Monday, 22 September 2014

Memories of Devon 1

Those of  of us who serve at the chalkboard have now been back at school for three weeks or so and thoughts have turned back to the joy that was the summer holidays. I spent a few days with my mother in Okehampton in Devon chasing up the family tree and this brought back many happy memories.
When I was between the ages of nothing and about 15 we holidayed every summer in a cottage adjacent to a working farm situated in rural central Devon. In my memory the sun always shone and the two weeks of bliss was an eternity of fun. How many eight year old boys today get to drive a tractor during harvest? I know my late father considered those two weeks to be the reason he worked so hard.
My father was an appalling cook. He was blessed with my mother who was a superb family cook so all was well when it came to domestic issues.
The one occasion, during the fortnight we would all, including members of the farm family and my Godfather's family (who often shared the cottage with us), head off the area around Brat Tor on Dartmoor. This tor is special as it has Widgery Cross on top of it. We used to call the area "Black Rock" in a Swallows and Amazons sort of name change.

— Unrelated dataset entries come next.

Co3Ni [Pm-3m], pressure: 1.5 GPa; MEAM (force field); lowest zone-centre optic mode frequency (negative when imaginary): 210.8 cm⁻¹
AuGa2Zr [P4/mmm]; GGA-PBEsol; direction-averaged resistivity scaling figure of merit (ρ0λ): 14.63 10⁻¹⁶ Ω m²; ρ0λ within the basal plane: 16.95 10⁻¹⁶ Ω m²; ρ0λ along c: 11.48 10⁻¹⁶ Ω m²; Hill-averaged Poisson ratio: 0.313; longitudinal sound velocity vl (polycrystalline): 4.429 km s⁻¹; shear sound speed (polycrystalline): 2.312 km s⁻¹
GeSi5 [C2/m]; r²SCAN (remark: without LO-TO splitting); highest optical phonon frequency at Γ: 507 cm⁻¹
NaPTe2Zr2 [R-3m]; MACE-MPA-0 (machine-learned potential); elastic constant C44: 26.74 GPa; Hill-averaged Poisson ratio: 0.270; longitudinal sound velocity vl (polycrystalline): 4.086 km s⁻¹; shear sound speed (polycrystalline): 2.294 km s⁻¹; Debye temperature ΘD from the average sound velocity: 262.6 K
F6InNi [R-3]; r²SCAN; lowest zone-centre optic mode frequency (negative when imaginary): 138.2 cm⁻¹
NiCo2Ga3 [P4/mmm]; HSE; calculated VBM–CBM gap: 0.00 eV
AuCl4K2 [P4/mmm]; HSE; elastic constant C44: 5.26 GPa; ω_max(Γ) of the simulation cell: 275.3 cm⁻¹; Hill-averaged Poisson ratio: 0.271; longitudinal sound velocity vl (polycrystalline): 2.559 km s⁻¹; shear sound speed (polycrystalline): 1.433 km s⁻¹; Debye temperature ΘD from the average sound velocity: 151.5 K
CGaOY [R-3m]; GGA-PBEsol; calculated lowest direct band-gap energy E_dir: 1.696 eV
strontium monoaluminate (SrAl2O4) [C2], ε_biax = -0.75% in the (010) plane; HSE06+BSE; refractive index at 589 nm including excitonic effects: 1.760 [experimental value: unstrained SrAl2O4 (P21): refractive index = 1.649 (at 589 nm, least principal value)]
Bi4CaO8Sr [Cm], +2.4% (100) biaxial strain, out-of-plane dimension fixed; rVV10; E_strain: 6.208 meV per atom; half-trace of the in-plane stress tensor (compression negative): 2.203 GPa
Ga3InP3Sb [P3m1], ε_biax = -1.6% in the (11-20) plane; DFT-LDA; E_strain: 5.063 meV per atom; half-trace of the in-plane stress tensor (compression negative): -2.299 GPa
BeMgTe4Zn2 [R3m]; GGA-PBEsol; B0: 48 GPa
First-principles data

We ran r2SCAN+rVV10 on Pm-3m NdCd(100) on Fd-3m ZnRh2O4(100) and found that its minimum interfacial distance is 2.23 Å and its interfacial dipole is -1.90 eV.
When cubic BP(111)B grown on SiC(111)A (F-43m), coincidence cell 4 is calculated with r2SCAN+rVV10 with HSE06 band edges (remark: not checked against measurements), the VBO (BP − SiC) is 1.26 eV and the CBO (BP − SiC) is 0.98 eV.
When the perovskite YScO3(110)/β-TeO3(01-12) interface is calculated with r2SCAN+rVV10, the work of separation is 2.72 J m-2, the minimum interfacial distance is 1.90 Å and the interfacial dipole is -5.19 eV.
We ran r2SCAN+rVV10 on the SnSe(100) (Pnma)/tetragonal AgGaSe2(101) interface and found that its work of separation is 0.38 J m-2, its minimum interfacial distance is 2.77 Å and its interfacial dipole is -0.45 eV.
When Ag(111) on LiGaO2(010) (β-NaFeO2 structure) is calculated with r2SCAN+rVV10 (remark: this method failed a lab check: a work of adhesion's change between two substrates), the work of separation is 0.92 J m-2, the adhesion work (no more than twice the surface energy of the metal) is 0.92 J m-2 and the Young–Dupré contact angle is 105 °.
We ran HSE06 with spin–orbit coupling on the InSb/Hg0.25Mg0.75Te heterojunction (substrate: InSb(110)) and found that its VBO (InSb − Hg0.25Mg0.75Te) is 1.111 eV, its computed E_g(InSb) is 0.077 eV and its computed E_g(Hg0.25Mg0.75Te) is 1.777 eV.
We ran r2SCAN+rVV10 on the cubic TaIr3(100)/defect chalcopyrite ZnAl2Se4(100) interface (remark: this method failed a lab check: work of separation) and found that its work of separation is 2.48 J m-2.
We ran hybrid DFT (HSE06) on tetragonal CuInS2(110) grown on tetragonal CuGaSe2(110) and found that its VBO (CuInS2 − CuGaSe2) is -0.25 eV.
We ran r2SCAN with HSE06 band edges on the ZnSe(110)/Ir interface (remark: this method failed a lab check: a barrier's change between two contacts on one III–V crystal; this method failed a lab check: a barrier's change between two nitrides or other such compounds on Si or Ge) and found that its n-type barrier height is 0.74 eV and its p-type barrier height is 1.56 eV.
When I-42d CuAlTe2(110) on C2/c SrSiO3(100) is calculated with r2SCAN+rVV10, the work of separation is 0.84 J m-2, the minimum interfacial distance is 1.75 Å and the interfacial dipole is 2.00 eV.
When P63/mmc Ti2AlC(0001) on Fd-3m ZnCr2O4(111) is calculated with r2SCAN+rVV10, the minimum interfacial distance is 1.91 Å.
We ran r2SCAN+rVV10 with HSE06 band edges on Fm-3m Rb2O(110) on F-43m GaP(110) and found that its VBO (Rb2O − GaP) is 0.73 eV and its CBO (Rb2O − GaP) is 1.27 eV.
We ran a dielectric-dependent hybrid with spin–orbit coupling on the SrTiO3/SrSn0.75Ti0.25O3 heterojunction (substrate: KNbO3(001)) (remark: this method failed a lab check: barrier for electrons) and found that its CBO (SrSn0.75Ti0.25O3 − SrTiO3) is 1.064 eV.
When Td-MoTe2/ML ZrS2 is calculated with r2SCAN+rVV10, the unrelaxed separation energy per unit area is 0.252 J m-2, the sheet-to-surface distance is 3.323 Å, the work function Φ of the contact is 4.780 eV and the E_vac(with sheet) − E_vac(without sheet) is 0.544 eV.
We ran r2SCAN+rVV10 on the Pt(001)–SrO-terminated cubic perovskite-structured SrTiO3(001) interface and found that its separation between the metal and substrate slabs is 2.43 Å.
When cubic Ge(110) grown on cubic GaAs(110) is calculated with r2SCAN+rVV10 with dielectric-dependent hybrid r2SCAN band edges (remark: this method missed its lab check), the CBO (Ge − GaAs) is -0.11 eV. In experiments on the interface of Ge with GaAs, the conduction band offset is 0.27 eV (in size).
Hf2RuSi2 in C2/m, cobalt substituting for ruthenium, site fraction 1/6 / AM05 / DOS within ~0.4 eV of E_F 0.510 states/eV per atom
HoTiGe in P4/nmm / PBEsol+SOC / DOS within ~0.2 eV of E_F 1.885 states/eV per atom / largest on-site spin moment 3.489 μB / largest orbital moment magnitude on any atom 3.654 μB; vs expt.: ordered moment 10 μB (for Ho, at 2 K, by neutron diffraction, on a powder)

DFT results

formula; symmetry; functional; result
K3ErTm2Se6; C2/m; r2SCAN+rVV10; "electron effective mass along [010] 0.44 m₀; electron effective mass along [100] 0.44 m₀; m_e* (⊥ ab) 0.70 m₀"
Sr5Rh3; P6_3/mcm; r2SCAN meta-GGA; "real part of the dielectric function at 633 nm -0.54; ε″(633 nm) 13"
YPdCuSn2; I-4m2; r2SCAN meta-GGA; "mean Bader charge on yttrium atoms 1.70 e; mean Bader charge on palladium atoms -0.83 e; mean Bader charge on copper atoms -0.20 e; mean Bader charge on tin atoms -0.34 e"
Tb3FeAlS7; P6_3; r2SCAN meta-GGA; "modulus of rigidity 34.3 GPa; tensile modulus 88.1 GPa; negative ratio of transverse to axial strain 0.28; D_calc 5.27 g/cc; inverse volume compressibility 67.9 GPa; universal anisotropy factor A_U 0.03"
Y4FeSb; C2/c; r2SCAN meta-GGA; "average volume of yttrium atoms by Bader partitioning 22.6 Å³; average volume of iron atoms by Bader partitioning 30.7 Å³; average volume of antimony atoms by Bader partitioning 44.5 Å³"
ScBr2Cl; C2/m; r2SCAN+rVV10 shifted to the HSE06 gap; "direct absorption onset at α = 1 μm⁻¹ 4.34 eV; calculated E_onset − E_g 0.21 eV; direct absorption onset at α = 10 μm⁻¹ 4.57 eV; linear absorption coefficient (direct transitions, 589 nm) 0.00 per μm; limiting efficiency of a 0.5-micrometre-thick solar cell based on the direct absorption spectrum 0.0 %"
CsScUSe5; Cmcm; r2SCAN+rVV10; "elastic modulus c44 8.4 GPa; elastic modulus c55 22.2 GPa; elastic modulus c66 20.6 GPa"
Li2BaPtCl8; P-1; r2SCAN+rVV10 shifted to the HSE06 gap; "refractive index at 589 nm at 25° to the c axis 2.01; refractive index at 589 nm in a direction 42° from the b axis 2.05; refractive index n at 34° from [100] (λ = 589 nm) 2.10"
C10H13Cl3CoN4; Cc; r2SCAN+rVV10; "average volume of cobalt atoms by Bader partitioning 12.2 Å³; average volume of carbon atoms by Bader partitioning 10.0 Å³; average volume of nitrogen atoms by Bader partitioning 14.6 Å³; average volume of hydrogen atoms by Bader partitioning 5.1 Å³; average volume of chlorine atoms by Bader partitioning 32.9 Å³"
AgP15; P-1; HSE06 hybrid DFT; calculated VBM–CBM gap 1.64 eV
NiPd5Cu2; Pbam; r2SCAN meta-GGA; total magnetic moment per atom 0.25 μB/atom
MgBeS2; I-42d; r2SCAN meta-GGA; m_e* 0.42 m₀
Rb2Pu(PO4)2; P-3; r2SCAN meta-GGA; total magnetic moment per atom 0.31 μB/atom
Sr3Pd7Pt2; R-3m; r2SCAN meta-GGA; atomic volume 19.4 Å³/atom
Ba3In6Sn5; Pmmn; r2SCAN meta-GGA; ΔH_f -0.45 eV/atom
ScAuAl; P-62m; r2SCAN meta-GGA; ρ × λ (worst axis) 42.9 ×10⁻¹⁶ Ω m²
PbMnCl6; C2/c; r2SCAN+U+rVV10; "absolute value of the spin moment μ_S at the Mn site (SOC included) 3.14 Bohr magnetons; total spin magnetic moment with spin-orbit coupling 3.00 μB per formula unit"
BaLaCo4As4; P4/mmm; r2SCAN meta-GGA; "magnitude of the La quadrupole coupling constant 10.8 MHz; highest zero-field quadrupole resonance frequency of the La nuclei 2.32 MHz; electric field gradient V_zz at Co -2.10 ×10²¹ V/m²; Co quadrupolar asymmetry parameter η_Q 0.32; magnitude of the Co quadrupole coupling constant 21.4 MHz; highest zero-field quadrupole resonance frequency of the Co nuclei 4.53 MHz"
Sc3PdZn2; P-3m1; r2SCAN meta-GGA; "L* (CIELAB colour) 71; a* coordinate in CIELAB color space 3; CIELAB b* 7; C* value in CIELAB color space 8"
Ca3Pd7Ga4; C2/m; r2SCAN meta-GGA; "first-neighbor distance r(Pd–Ga) 2.51 Å; first-neighbor distance r(Ca–Ga) 2.96 Å; first-neighbor distance r(Ca–Pd) 3.00 Å"
YPt2Ge; Cmcm; r2SCAN meta-GGA; N(E_F) 0.32 per eV per atom
Y3Co2Al7; R-3m; r2SCAN meta-GGA; total magnetic moment per atom 0.20 μB/atom
La2MgCu3Zn4; P-4m2; r2SCAN meta-GGA; "unscreened plasma frequency 4.98 eV; root-mean-square Fermi velocity 5.21 ×10⁵ m/s; ρ_0λ product 10.8 ×10⁻¹⁶ Ω m²; lowest plasma frequency ω_p 4.32 eV; maximum plasma frequency 5.27 eV; resistivity × MFP along the best axis 9.44 ×10⁻¹⁶ Ω m²"
V2Mn2Fe2GeSi; P-4m2; r2SCAN meta-GGA; "first-neighbor distance r(Fe–Si) 2.42 Å; first-neighbor distance r(V–Fe) 2.42 Å; first-neighbor distance r(V–Mn) 2.42 Å; first-neighbor distance r(Mn–Ge) 2.45 Å"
First-principles data

We ran r²SCAN+D3(BJ) on Sc4InAl3N8 [R3m] and found that its m$_{e}$* is 0.43 m_e.

We ran SOGGA on DyYV2O8 [I-4m2, tetragonal] and found that its max. atomic spin moment m$_{s}$ is 4.853 Bohr magnetons and its energy of mixing ΔE$_{mix}$ (reference states: YVO$_{4}$ and DyVO$_{4}$, both in space group I41/amd) is -0.914 meV/atom.

When Rb$_{2}$AuBr [R3m, #160] is calculated with PET-OMat-S (machine-learned potential), the B$_{0}$ is 10 GPa.

We ran PET-MAD-S 1.6 (machine-learned potential) on GaAl2B2P5 [R3m] and found that its softest optical mode frequency at q = 0 (negative if unstable) is 76.18 cm⁻¹, its direction-averaged lattice contribution to the thermal conductivity at 300 K is 35.81 W/(m K), its κ$_{ph}$(300 K) perpendicular to the c axis is 42.90 W/(m K) and its direction-averaged lattice contribution to the thermal conductivity at 300 K with every element isotopically pure is 36.84 W/(m K).

We ran DFT (r2SCAN) on Hf2ZrTi3N6 [C2/m] and found that its crystallographic density D$_{x}$ is 8.767 g cm⁻³, its avg. NN distance r$_{NN}$ is 2.170 Å, its unit cell dimension a is 5.411 Å, its lattice parameter b is 9.373 Å, its unit-cell parameter c is 5.361 Å and its lattice angle β of the conventional cell is 109.7 deg.

When SrCaLa4C2Sn2 [I4/mmm] is calculated with hybrid DFT (HSE06), the density of states within about 0.4 eV of the Fermi energy is 0.179 states/eV per atom, the G$_{Hill}$ is 46.56 GPa, the VRH Young's modulus is 110.5 GPa, the maximum zone-centre vibrational frequency of the computational cell is 432.2 cm⁻¹, the Poisson's ratio (Hill) is 0.187 and the v$_{L}$ (polycrystal) is 4.659 km s⁻¹.

We ran RPA@r²SCAN on WGeSi [P4/mmm, #123] and found that its formation energy from the elements is -0.09 eV atom⁻¹.

When KAcSnPbSe4 [I-4m2] is calculated with DFT (PBEsol), the m$_{e}$* is 0.11 m_e.

We ran DFT (r2SCAN) on CsCd$_{2}$GaSe$_{4}$ [I$\bar{4}$2m, #121] and found that its crystallographic density D$_{x}$ is 5.200 g cm⁻³, its avg. NN distance r$_{NN}$ is 2.608 Å, its unit cell dimension a is 7.102 Å, its unit-cell parameter c is 9.413 Å and its mean Cd-site bond distance (CN = 2) is 2.743 Å.

We ran CHGNet 0.3.0 (machine-learned potential) on Zn2Cd4SeTe5 [P3m1] (+3% biaxial strain in the (0001) plane, other dimensions held) and found that its strain energy is 11.98 meV/atom and its average in-plane normal stress (+ tensile, − compressive) is 1.877 GPa.

We ran PBEsol+SOC on NaAlS$_{2}$ [I$\bar{4}$2d, #122] and found that its m$_{e}$* is 0.28 m_e.

We ran HSE06+D3(BJ) on phosphorus trifluoride [Ama2, #40] (at 1.5 GPa) and found that its calculated E$_{g}$^dir is 7.411 eV.

We ran AM05 on MoAu$_{5}$ [Cmmm, #65] (remark: not the ground state) and found that its net magnetization is 0.30 μB per atom.

When TiNbCr$_{4}$ [F$\bar{4}$3m, #216] is calculated with DFT (PBEsol) (remark: without LO-TO splitting), the ω$_{max}$(Γ) is 426 cm⁻¹.

When Ca$_{2}$LaAlN [P4/mmm, #123] (at the lattice parameters of Ca$_{2}$LaInN) is calculated with HISS, the density of states within about 0.2 eV of the Fermi energy is 0.527 states/eV per atom.

We ran DFT (r2SCAN) on Ge$_{6}$SiC [P3m1, #156] (ε$_{biax}$ = +1.5% in the (0001) plane) and found that its softest optical mode frequency at q = 0 (negative if unstable) is 56.54 cm⁻¹.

Calculations on the nitrogen interstitial neighboring the carbon interstitial in diamond cubic Si in Fd-3m, no. 227 (charge 0, spin 1/2, about Cs symmetry, nucleus: Si with 4 Si at 2.33 to 2.36 Å, 3.15 Å from the atom with the most spin, mean of 2 alike) with DD-PBE0 on HSE06 geometries (remark: the isotropic part lacks core polarization) yield a Si-29 contact hyperfine constant of -31.9 MHz and a b(²⁹Si) (A∥ = a + 2b) of -4.60 MHz.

Computed values

iridium ditelluride (IrTe<sub>2</sub>) (C2/m)
functional: DFT (PBEsol)
lattice constant a: 19.96 Å
lattice constant b: 4.021 Å
lattice constant c: 5.290 Å
density: 10.50 g/cm³
mean distance to the nearest neighbour: 2.625 Å
β of the conventional cell: 90.72 °
observed: a = 19.945, b = 3.996, c = 5.313 Å (powder XRD, on the paper's own axes); IrTe2 (P-3m1): density = 10.3 g/cm³ (X-ray density)

GaAlNAs (P3m1), biaxially strained by -1% in the ordered crystal's own (0001) plane
functional: DFT (PBEsol)
lattice constant a: 3.525 Å
lattice constant c: 6.010 Å

TiTa<sub>4</sub>VC<sub>4</sub> (C2/m)
functional: DFT (PBEsol)
lattice constant a: 14.60 Å
lattice constant b: 3.086 Å
lattice constant c: 5.345 Å
β of the conventional cell: 97.00 °

HfZrTiN<sub>3</sub> (Imm2)
functional: DFT (PBE)
lattice constant a: 3.169 Å
lattice constant b: 4.487 Å
lattice constant c: 9.497 Å
density: 8.845 g/cm³
mean distance to the nearest neighbour: 2.212 Å
shortest distance between two atoms: 2.203 Å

r²SCAN predicts that a sheet of MoSe2 (on the lattice of MoS2) has an electron affinity of 3.79 eV.
MACE-MPA-0 (machine-learned potential) gives PbSi<sub>5</sub>C<sub>4</sub>Ge<sub>2</sub> [R3, no. 146] a wavenumber of the lowest-lying optical phonon at the Brillouin zone centre (negative if imaginary) of 49.67 cm⁻¹.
DFT results

[PBEsol] InGa4Sb5 (Imm2), (010) surface, 10.9 Å film: electron affinity χ = 4.0 eV
[r2SCAN] NaHS (R3m), (11-20) surface, 11.1 Å film: electron affinity χ = 1.8 eV
[PBEsol+U] chromic oxide(010) slab (Immm), t_film = 7.7 Å (remark: not the ground state): electron affinity χ = 3.9 eV [experimental value: Cr2O3 (R-3c): electron affinity 3.93 eV]
[optB86b-vdW] WMoSSe3 (P2/m), sheet, 1 layer (remark: doubtful): electron affinity χ = 3.8 eV
[HSE06] MgCdSSe(010) slab (Pmc2₁), t_film = 21.5 Å: electron affinity χ = 4.0 eV
[HSE06] RbSbTe₂(112̄0) slab (R3m), t_film = 8.9 Å: electron affinity χ = 2.6 eV
[r2SCAN] CaSnTeO₆(112̄0) slab (P312), t_film = 10.6 Å: electron affinity χ = 5.2 eV
[PBEsol] Ba₂SnTe₃(001) slab (C2/c), t_film = 4.5 Å: electron affinity χ = 3.0 eV
[PBEsol+U] cobaltite (cobalt arsenide sulfide), (010) facet, t_film = 5.5 Å: electron affinity χ = 4.6 eV
[r2SCAN] HgIn₄As₄Se(112̄0) slab (R3m), t_film = 8.6 Å: electron affinity χ = 4.1 eV
[r2SCAN] CaHSBr(112̄0) slab (P6₃mc), t_film = 6.5 Å: electron affinity χ = 1.7 eV
[r2SCAN] In₃Ga₂AsSb₄(100) slab (Imm2), t_film = 6.7 Å: electron affinity χ = 4.5 eV
[r²SCAN+rVV10] NiV₂F₁₂ (P1̄), nanosheet, 2 ML: electron affinity χ = 6.9 eV
[PBEsol] cubic barium difluoride(110) slab, t_film = 10.9 Å: electron affinity χ = 0.7 eV
[rSCAN] germanium oxide(010) slab (Cc), t_film = 13.4 Å (remark: doubtful: the cells may differ in a second way, such as a distortion that only some of them made, so their differences needn't come from the stated change): electron affinity χ = 4.9 eV
[PBEsol] HoSF(100) slab (P4/nmm), t_film = 7.5 Å: electron affinity χ = 5.6 eV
formula; symmetry; functional; total energy per atom referenced to the wurtzite (B4) structure [meV/atom]
GaN; P42/mnm; PET-OMat-S (machine-learned potential); 48.88
rocksalt AlN; -; N12; 106.5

Computed values

r2SCAN run on Mg2TeO5 (Cmcm) finished: reflectance (589 nm) = 8.377 %, k (589 nm) = 0.000, k (193 nm) = 0.314
r2SCAN run on Mn3AuN (P-4m2), +3% biaxial strain in the (110) plane finished: reflectance (589 nm) = 47.95 %, index of refraction at 589 nm = 2.453, index of refraction at 193 nm = 1.635, k (193 nm) = 1.889
r2SCAN run on Mo₅V₃ (Cmmm) finished: reflectance (589 nm) = 60.54 %, index of refraction at 193 nm = 0.743
r2SCAN run on silver vanadium trioxide (C2/m), at the lattice parameters of AgTaO₃ (remark: doubtful: two programs disagree under PBEsol) finished: reflectance (589 nm) = 24.55 %, k (193 nm) = 1.603
r²SCAN+rVV10 run on WPt2S4Se2 (P3m1) finished: reflectance (589 nm) = 39.10 %, index of refraction at 589 nm = 3.464, k (589 nm) = 1.681, index of refraction at 193 nm = 2.258, k (193 nm) = 1.711
G0W0+BSE run on Ba₂MgSeO₆ (Fm3̄m) finished: reflectance (589 nm) = 11.91 %, index of refraction at 589 nm = 2.054
r²SCAN+D3(BJ) run on CdPbAs₂ (Ama2) finished: reflectance (589 nm) = 34.51 %, index of refraction at 589 nm = 2.959, k (589 nm) = 1.549, index of refraction at 193 nm = 1.192, k (193 nm) = 2.158
PBEsol run on CdTe (Pm-3m) finished: reflectance (589 nm) = 63.31 %, index of refraction at 589 nm = 1.806, k (589 nm) = 3.438, index of refraction at 193 nm = 0.871, k (193 nm) = 2.278; vs expt.: CdTe (zincblende, F-43m): refractive index 2.7 (298 K)
mBJ run on Sb₂Te₂Se (Immm) finished: reflectance (589 nm) = 62.52 %, k (589 nm) = 4.213, index of refraction at 193 nm = 1.293, k (193 nm) = 1.141
PBEsol run on Ba₂YZrO₆ (C2/m) finished: reflectance (589 nm) = 7.183 %, index of refraction at 589 nm = 1.729, k (589 nm) = 0.061, index of refraction at 193 nm = 2.518, k (193 nm) = 1.051
HSE12s run on HfPtS₃Te (P3m1), +4.5% strain along the [0001] axis, no transverse cell relaxation (remark: doubtful: the result may have an error that comes from the set-up or the analysis) finished: reflectance (589 nm) = 43.61 %, index of refraction at 589 nm = 4.373, k (589 nm) = 1.466
HSE06+BSE run on 6H-SiC (P63mc), +1.5% shear strain between [1-100] and [11-20] finished: reflectance (589 nm) = 20.96 %, index of refraction at 589 nm = 2.689; vs expt.: unstrained SiC (6H, P63mc): refractive index 2.58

DFT results

With PBEsol+DMFT, we obtain for cubic CoIr<sub>3</sub> (Pm-3m) a maximum PM-phase persistent d-shell moment of 0.425 μB, a maximum equal-time d-shell moment of 1.539 μB and an effective mass enhancement of 1.222.

Calculations on Sr4PdAu3 (Pmm2) with MACE-MPA-0 (machine-learned potential) yield a softest optical mode frequency at q = 0 (negative if unstable) of 32.98 1/cm.

With optB88-vdW, we obtain for MnIrO4 (P21) a net magnetic moment μ of 0.4 μ_B/atom.

When unstrained VRh (P4/mmm) is measured, the volume is 13.58 Å³/atom (diffraction). Calculations on L10 VRh (+1% uniaxial strain along [100]) with HSE yield an atomic volume of 13 A^3/atom.

With HSE06+D3, we obtain for Hf4SnS7Se3 (P3m1) an atomic volume of 24 A^3/atom.

With MEAM (force field), we obtain for monoclinic CoNi<sub>5</sub> (C2/m) an atomic volume of 11 A^3/atom.

Calculations on Hf3ZrC2 (Pm) with revTPSS yield a N(E) within ~0.2 eV of E<sub>F</sub> of 0.544 states/eV per atom.

Calculations on tetragonal LuFeSi (P4/nmm) with MACE-MPA-0 (machine-learned potential) yield an atomic volume of 17 A^3/atom.

Experimentally, Sc2O3 (Ia-3) has a band gap of 5.7 eV. Calculations on monoclinic Sc<sub>2</sub>O<sub>3</sub> (C2/m) with DD-PBE0 yield a calculated energy band gap of 5.9 eV.

With MS-B86bl, we obtain for cubic Mo<sub>3</sub>Cd (Pm-3n) an atomic volume of 16 A^3/atom.

With PET-OMat-S (machine-learned potential), we obtain for monoclinic Co<sub>2</sub>Cu<sub>3</sub>NiAl<sub>6</sub> (Pm) (+4.5% uniaxial strain along [001]) an E<sub>strain</sub> of 13.05 meV per atom and an axial stress under uniaxial loading (tensile positive) of 6.828 GPa.

Calculations on hexagonal BaRh<sub>3</sub>Zn<sub>2</sub> (P6/mmm) (-2.4% biaxial strain in the (0001) plane) with GGA-PBEsol (remark: doubtful: the average over energy may be far from the value at the Fermi level itself, and can even change the other way) yield a N(E) within ~0.2 eV of E<sub>F</sub> of 1.149 states/eV per atom.

Calculations on tetragonal RbNa<sub>2</sub>VO<sub>4</sub> (I-42m) with GGA-PBEsol yield a m<sub>e</sub>* of 2.10 m₀.

Calculations on FePtPdCu (F-43m) with EAM (force field) yield an incompressibility of 177 GPa.

Calculations on hexagonal Ti<sub>4</sub>AlN<sub>3</sub> (P6<sub>3</sub>/mmc) (+2% biaxial strain in the (10-10) plane) with r2SCAN+D3(BJ) yield an E<sub>strain</sub> of 12.46 meV per atom and a ⟨σ<sub>∥</sub>⟩ (tension positive) of 8.707 GPa.

With r²SCAN, we obtain for tetragonal AgCuHgSnTe<sub>4</sub> (I-4) (+3% uniaxial strain along [100]) an atomic volume of 32 A^3/atom.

There was a small river which had been dammed to provide swimming pools and always a climb to the top to touch the cross and wave to our parents far below. I still have no idea how we swam in  the cold of fresh Dartmoor stream water and did not catch our death of cold.
Before we had been there long we would be called for lunch and, of course, we would ambush the adults from a direction they were not expecting.
This was my father's moment. On a twin primus stove he would be doing a "cook out" (his name for it). This was very simple: In two frying pans there would be plenty of proper butcher's sausages, sizzling, spitting, occasionally banging and being generally harassed by Dad. Once cooked, these would be thrust into a folded piece of sliced white bread (probably "Wonderloaf or "Mother's Pride"), smeared with ketchup or brown sauce and wolfed down so fast that they made us pant at the heat. Never in my life since, have I been able to recreate the sheer joy at the taste of those sausages and their pulpy, bread blankets.
My parents retired to Devon some 27 years ago. A few years before he died, my father was able to take my niece and nephew up on to the Moor for a Cook Out, on the same old primus stove, with sausages from the same butcher. I think of those days in the sun often, and they make me smile with happy memories tinged with the fact that I miss my Dad, but I still can't work out how I ever swam in a Dartmoor river and survived.